**Activity**.
Lines from the first one down to the one containing "bound) -1.37 eV" in the data below are the only ones needed; please return them exactly, both ends included.

**Source material**.
+===+

Simulation summary

Crystal	Symmetry	System	Method	Remark	Result
wurtzite AlN with Ga on 4.17% of the cation sites and Y on 4.17% of the cation sites	-	stress-free, one quasi-random Al44Ga2Y2N48 cell, single domain	r2SCAN+rVV10	not checked against measurements	elastic constant C11 377 GPa; elastic constant C12 141 GPa; elastic constant C13 112 GPa; elastic constant C33 358 GPa; elastic constant C44 112 GPa
[Al(C4H5NO4)(H2O)3]⁺(aq)	-	octahedral, singlet, ligand bound by 1 amine N and 2 carboxyl O; ligand, in any protonation state: L-aspartate	ωB97M-V/SMD//B3LYP-D4 with no outer waters	-	lowest Wiberg bond order from Al to the ligand's carboxyl O 0.42; highest Wiberg bond order from Al to the ligand's carboxyl O 0.45; Wiberg bond order from Al to the ligand's amine N 0.36; lowest Wiberg bond order from Al to water 0.35; highest Wiberg bond order from Al to water 0.36
pristine rhodium (111) substrate	-	Zr atom (bonded to 3 N and 5 C) of intact adsorbed ZrCp(NMe2)3, θ = 1.01 nm⁻²	r2SCAN ΔSCF on r2SCAN+rVV10 geometries	its lab check passed, but had no case like this; its calibration, in a metal, may not carry over; less sure for a transition metal in a compound	core-level Zr 3d5/2 binding energy (from the Fermi level, calibrated to one measured line) 180.61 eV
AlAs(110) clean surface	-	reaction As2(g) → As2* (adsorption of a growth species), lateral cell area of 1.36 nm²	rev-vdW-DF2//r2SCAN+rVV10	not checked against measurements	adsorption energy (negative if bound) -1.37 eV
adsorbed NH3 on Ru(0001)	-	-	detailed balance with unit sticking on rev-vdW-DF2	this method missed its lab check on binding energies	log10 of the desorption rate constant in s⁻¹ (200 °C) 3.7; log10 of the desorption rate constant in s⁻¹ (300 °C) 5.6; log10 of the desorption rate constant in s⁻¹ (400 °C) 7.0
rocksalt MgO	-	point defect N_O, charge 0, spin 1/2, about D3d symmetry, nucleus: Mg with 5 O at 2.07 to 2.12 Å and 1 N at 2.14 Å, 2.14 Å from the atom with the most spin, mean of 6 alike	r2SCAN on HSE06 geometries	-	quadrupole coupling eQVzz/h of ²⁵Mg -2.93 MHz; net spin on the atom (in its Voronoi cell) 0.009 electrons
Pd2Al3	P-3m1	0.2 at.% excess Al	PBEsol + transition-state theory with r2SCAN vibrations	the same calculation in r2SCAN missed its lab check on diffusion in compounds; a lower path may exist	Arrhenius activation energy at 300 °C of the net-transport (not tracer) diffusivity of Pd (along c) 2.98 eV; log10 of the net-transport (not tracer) diffusivity of Pd in cm²/s at 100 °C (along c) -42.5; log10 of the net-transport (not tracer) diffusivity of Pd in cm²/s at 300 °C (along c) -28.2; log10 of the net-transport (not tracer) diffusivity of Pd in cm²/s at 400 °C (along c) -24.4
first transition state in the aqueous cleavage of the Zr-N bond of Zr(OH)3-NHZr(OH)3 (a cluster model of the oxidised surface of a nitride of Zr) by HF with H3O⁺	-	3 further explicit waters, etchant at 1 mol/L, its parts already together, a path on which the metal first binds the new group; at this point: Zr-F forms	B3LYP-D4/C-PCM	-	Zr-N distance (bond to the leaving group) 2.252 Å; magnitude of the imaginary frequency 116 cm-1; Zr-F distance (forming bond) 2.925 Å; angle between the forming bond and the bond to the leaving group 101 degrees
monoclinic (P21/c) Hf0.5Zr0.5O2 with Ti on 6.25% of the cation sites	-	clamped to the polar phase's (001) plane at +3% biaxial strain, in its own lowest orientation, one quasi-random Hf15Zr15Ti2O64 cell	HSE06 on r2SCAN+rVV10 geometries	not checked against measurements	highest filled level relative to the polar Pca21 film's (aligned at the anions) 0.06 eV; lowest empty level relative to the polar Pca21 film's (aligned at the anions) -0.05 eV
clean NiAl(110) surface	-	N atom (bonded to 2 C and Hf, and to Al of the surface; one of 2 alike) of intact adsorbed Hf(NMe2)4, θ = 1.08 nm⁻²	r2SCAN ΔSCF on r2SCAN+rVV10 geometries	its lab check passed, but had no case like this	core-level N 1s binding energy (from the Fermi level, calibrated to one measured line) 398.16 eV
gas-phase reaction Sc(Me-amd)Cp2 → ScCp2 + Me-amd	-	Me-amd: N,N'-dimethylacetamidinate	r2SCAN-D4//PBE0-D3(BJ)	not checked against measurements	reaction enthalpy at 298 K 421.4 kJ/mol
ferroelectric LiNbO3	No. 161	point defect Mo_i	r2SCAN with HSE06 band edges	a lower state may be missing; less sure for a partly filled d or f shell; an unsure finite-size correction; the host's gap is unsure; the guest may have taken a host atom's site	transition level above valence band (+4/+3) 3.17 eV; transition level below conduction band (+4/+3) 1.86 eV
SiC	No. 216	non-dissociated 60° dislocation, Burgers vector 1/2⟨110⟩, line along ⟨110⟩, glide plane (111), core structure: Si core: glide set, with a 5/7 ring and its core atoms paired along the line; C core: glide set, with a 5/7 ring and a single period, dipole array with cores 15 Å apart	HSE06 on r2SCAN geometries	not checked against measurements	line energy (core and elastic parts, mean of the C and Si cores) 2.442 eV/Å
clean (111) surface of copper	-	bis(ethylcyclopentadienyl)ruthenium adsorbed on a full inhibitor layer of hexanethiol (bound by HexSH → C6H13S* + ½ H2; 6.1 per nm²), less one molecule per cell,, slab cell with a surface area of 1.48 nm²	r2SCAN+rVV10	not checked against measurements	molecular adsorption energy (negative if bound) -0.67 eV
clean (110) surface of molybdenum	-	reaction MoO2Cl2 → MoO2Cl* + Cl* at a full inhibitor layer of trimethoxy(propyl)silane (bound by Si(nPr)(OMe)3 → SiC5H13O2* + CH2O* + ½ H2; 2.0 per nm²), less one molecule per cell,, slab cell with a surface area of 1.54 nm²	rev-vdW-DF2//r2SCAN+rVV10	not checked against measurements; an unconfirmed saddle	transition-state energy (relative to the separated reactants) -4.65 eV; activation barrier (from the adsorbed state) 0.23 eV
Os	No. 194	freestanding 3.02 nm thick membrane with (0001) surface orientation, made, 14 monolayers, 300 K, transport along [11-20]	r2SCAN meta-GGA	not checked against measurements	ballistic conductance per width 48.0 G₀/nm; ballistic conductance per cross-sectional area 1.23 ×10¹⁵ S/m²; ratio to the bulk's ballistic conductance per area 1.05; ratio to the bulk's conductivity (at the same constant relaxation time) 0.986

{"formula": "Ca3Gd2Nb5N10", "sg": "R-3m", "xc": "DFT (r2SCAN)", "energy relative to competing phases [meV atom⁻¹]": 38}
{"formula": "KBa3Sn3Cl13", "sg": "P3", "xc": "HSEsol", "net spin moment [Bohr magnetons per atom]": 0.0}
{"formula": "Li7Mn3P5", "sg": "C2", "xc": "DFT (r2SCAN)", "density ρ [g/cm3]": 2.49, "energy relative to competing phases [meV atom⁻¹]": 61, "cohesive energy Ec [eV per atom]": 3.21, "DOS at EF [per eV per atom]": 0.26}
{"formula": "BaSc2S4", "sg": "R-3m", "xc": "DFT-PBE", "calculated smallest direct gap [eV]": 1.29}
{"formula": "Rb1 Tb1 Te3 Zn1", "sg": "Cmcm, No. 63", "xc": "hybrid DFT (HSE06)", "remark": "4f levels left out", "calculated smallest direct gap [eV]": 2.08}
{"formula": "F5 Ga1 Mn1", "sg": "C2/c, No. 15", "xc": "r2SCAN+U", "E_form [eV per atom]": -2.9}
{"formula": "Cs2CdI4", "sg": "I-42m", "measured": "Cs2CdI4 (P21/m): volume 48.51 Å³/atom (diffraction)", "xc": "HSEsol", "average volume per atom [Å3/atom]": 49}
{"formula": "C1 Ge3 Mn5", "sg": "P63/mcm, No. 193", "xc": "DFT (r2SCAN)", "density ρ [g/cm3]": 7.48, "energy relative to competing phases [meV atom⁻¹]": 91, "cohesive energy Ec [eV per atom]": 4.01, "DOS at EF [per eV per atom]": 0.35}
{"formula": "As4 F1 Mn4 Ta1", "sg": "I-4, No. 82", "xc": "hybrid DFT (HSE06)", "calculated band gap Eg [eV]": 1.4}
{"formula": "Al1 Cl6 Fr3", "sg": "P21/m, No. 11", "xc": "a fit to the RPA's screening (on r2SCAN's bands)", "screening parameter μ [Å⁻¹]": 1.24}
{"formula": "Cu9 Sn4 Sr1", "sg": "I4/mcm, No. 140", "xc": "DFT (r2SCAN)", "calculated band gap Eg [eV]": 0.0}
{"formula": "La2Co7O2S8", "sg": "P-4m2", "xc": "DFT (r2SCAN)", "maximum local magnetic moment [μB]": 2.25, "Js [T]": 0.00, "energy of the lowest non-ferromagnetic order relative to the ferromagnetic state [meV per magnetic atom]": -173}
{"formula": "Al1 Ga1 Pt1", "sg": "Cmce, No. 64", "xc": "DFT (r2SCAN)", "average volume per atom [Å3/atom]": 17}
{"formula": "Br2 Mn1", "sg": "I-42d, No. 122", "xc": "r2SCAN+rVV10", "net spin moment [Bohr magnetons per atom]": 0.0}
{"formula": "Os1 Sc1", "sg": "Pm-3m, No. 221", "xc": "DFT (r2SCAN)", "net spin moment [Bohr magnetons per atom]": 0.0}
{"formula": "Mo1 Nb1 O6 Sr2", "sg": "I4/m, No. 87", "xc": "hybrid DFT (HSE06)", "net spin moment [Bohr magnetons per atom]": 0.0}
{"formula": "Ge4 La3 Pt4", "sg": "P-4m2, No. 115", "xc": "DFT (r2SCAN)", "density ρ [g/cm3]": 10.49, "energy relative to competing phases [meV atom⁻¹]": 42, "cohesive energy Ec [eV per atom]": 5.64, "DOS at EF [per eV per atom]": 0.66}
{"formula": "Ag1 Ca3 O6 Ru1", "sg": "C2/c, No. 15", "xc": "DFT (r2SCAN)", "calculated band gap Eg [eV]": 1.0}
{"formula": "I6 K2 Re1", "sg": "P4/mnc, No. 128", "xc": "r2SCAN+rVV10", "maximum local magnetic moment [μB]": 2.12, "Js [T]": 0.00, "energy of the lowest non-ferromagnetic order relative to the ferromagnetic state [meV per magnetic atom]": -16}
{"formula": "Fe3 Ga3 O8", "sg": "C2/m, No. 12", "xc": "r2SCAN+U", "average volume per atom [Å3/atom]": 11}
{"formula": "K2AuAlAs2", "sg": "Ibam", "xc": "DFT (r2SCAN)", "average volume per atom [Å3/atom]": 28}
{"formula": "Ga1 Li1 Si1", "sg": "P63mc, No. 186", "measured": "Ga1 Li1 Si1 (F-43m): volume 18.83 Å³/atom (diffraction)", "xc": "a learned potential, on a structure that the potential relaxed and DFT didn't", "mean atomic volume of the structure optimised with a machine-learned potential and not with DFT [Å3/atom]": 16.26, "MLIP formation energy (MLIP-relaxed structure, no DFT relaxation) [eV per atom]": -0.223, "energy relative to competing phases from a machine-learning potential, on a geometry optimized with the potential but not with DFT [meV atom⁻¹]": 2}
{"formula": "Na2 O3 Si1", "sg": "Cmc21, No. 36", "xc": "r2SCAN0", "net spin moment [Bohr magnetons per atom]": 0.0}
{"formula": "F5 Rb1 Sb1 Tl1", "sg": "Cm, No. 8", "case": "gap: HSE06, wavelength: 589, thickness: 500", "xc": "an independent-particle absorption spectrum (r2SCAN+rVV10, shifted to HSE06's gap)", "νd": 33.4}
{"formula": "Cs2PdBr6", "sg": "P-3m1", "xc": "optB86b-vdW", "net spin moment [Bohr magnetons per atom]": 0.0}
{"formula": "monoclinic NdO(OH)", "measured": "density 5840 kg/m³ (monoclinic)", "xc": "DFT (r2SCAN)", "density ρ [g/cm3]": 5.84, "energy relative to competing phases [meV atom⁻¹]": -27}
{"formula": "Be5 W1", "sg": "F-43m, No. 216", "xc": "DFT (r2SCAN)", "E_form [eV per atom]": 0.2}
{"formula": "monoclinic VO2", "sg": "P21/c, No. 14", "measured": "Curie-Weiss temperature -720 K", "xc": "r2SCAN+U fit to orders", "spin-wave bandwidth (total-energy mapping method) [meV]": 259, "paramagnetic Curie temperature θp by total-energy mapping of magnetic orders [K]": 295, "spin-wave stiffness D from energy mapping [meV Å²]": 278}
{"formula": "K5 Ni1 O8 Si2", "sg": "Cc, No. 9", "xc": "r2SCAN+U", "maximum local magnetic moment [μB]": 0.80, "Js [T]": 0.00, "energy of the lowest non-ferromagnetic order relative to the ferromagnetic state [meV per magnetic atom]": -4}
{"formula": "K2SrHfO4", "sg": "P2/c", "xc": "DFT (r2SCAN)", "electronic contribution to the dielectric constant from r2SCAN": 3.28}
{"formula": "Na2Al3Ti2O9", "sg": "Cm", "xc": "DFT (r2SCAN)", "calculated band gap Eg [eV]": 0.7}
{"formula": "Ge7 In11 P25 Zn7", "sg": "P1, No. 1", "xc": "DFT (r2SCAN)", "calculated band gap Eg [eV]": 1.3}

+===+

**Response for this exercise**.
Simulation summary

Crystal	Symmetry	System	Method	Remark	Result
wurtzite AlN with Ga on 4.17% of the cation sites and Y on 4.17% of the cation sites	-	stress-free, one quasi-random Al44Ga2Y2N48 cell, single domain	r2SCAN+rVV10	not checked against measurements	elastic constant C11 377 GPa; elastic constant C12 141 GPa; elastic constant C13 112 GPa; elastic constant C33 358 GPa; elastic constant C44 112 GPa
[Al(C4H5NO4)(H2O)3]⁺(aq)	-	octahedral, singlet, ligand bound by 1 amine N and 2 carboxyl O; ligand, in any protonation state: L-aspartate	ωB97M-V/SMD//B3LYP-D4 with no outer waters	-	lowest Wiberg bond order from Al to the ligand's carboxyl O 0.42; highest Wiberg bond order from Al to the ligand's carboxyl O 0.45; Wiberg bond order from Al to the ligand's amine N 0.36; lowest Wiberg bond order from Al to water 0.35; highest Wiberg bond order from Al to water 0.36
pristine rhodium (111) substrate	-	Zr atom (bonded to 3 N and 5 C) of intact adsorbed ZrCp(NMe2)3, θ = 1.01 nm⁻²	r2SCAN ΔSCF on r2SCAN+rVV10 geometries	its lab check passed, but had no case like this; its calibration, in a metal, may not carry over; less sure for a transition metal in a compound	core-level Zr 3d5/2 binding energy (from the Fermi level, calibrated to one measured line) 180.61 eV
AlAs(110) clean surface	-	reaction As2(g) → As2* (adsorption of a growth species), lateral cell area of 1.36 nm²	rev-vdW-DF2//r2SCAN+rVV10	not checked against measurements	adsorption energy (negative if bound) -1.37 eV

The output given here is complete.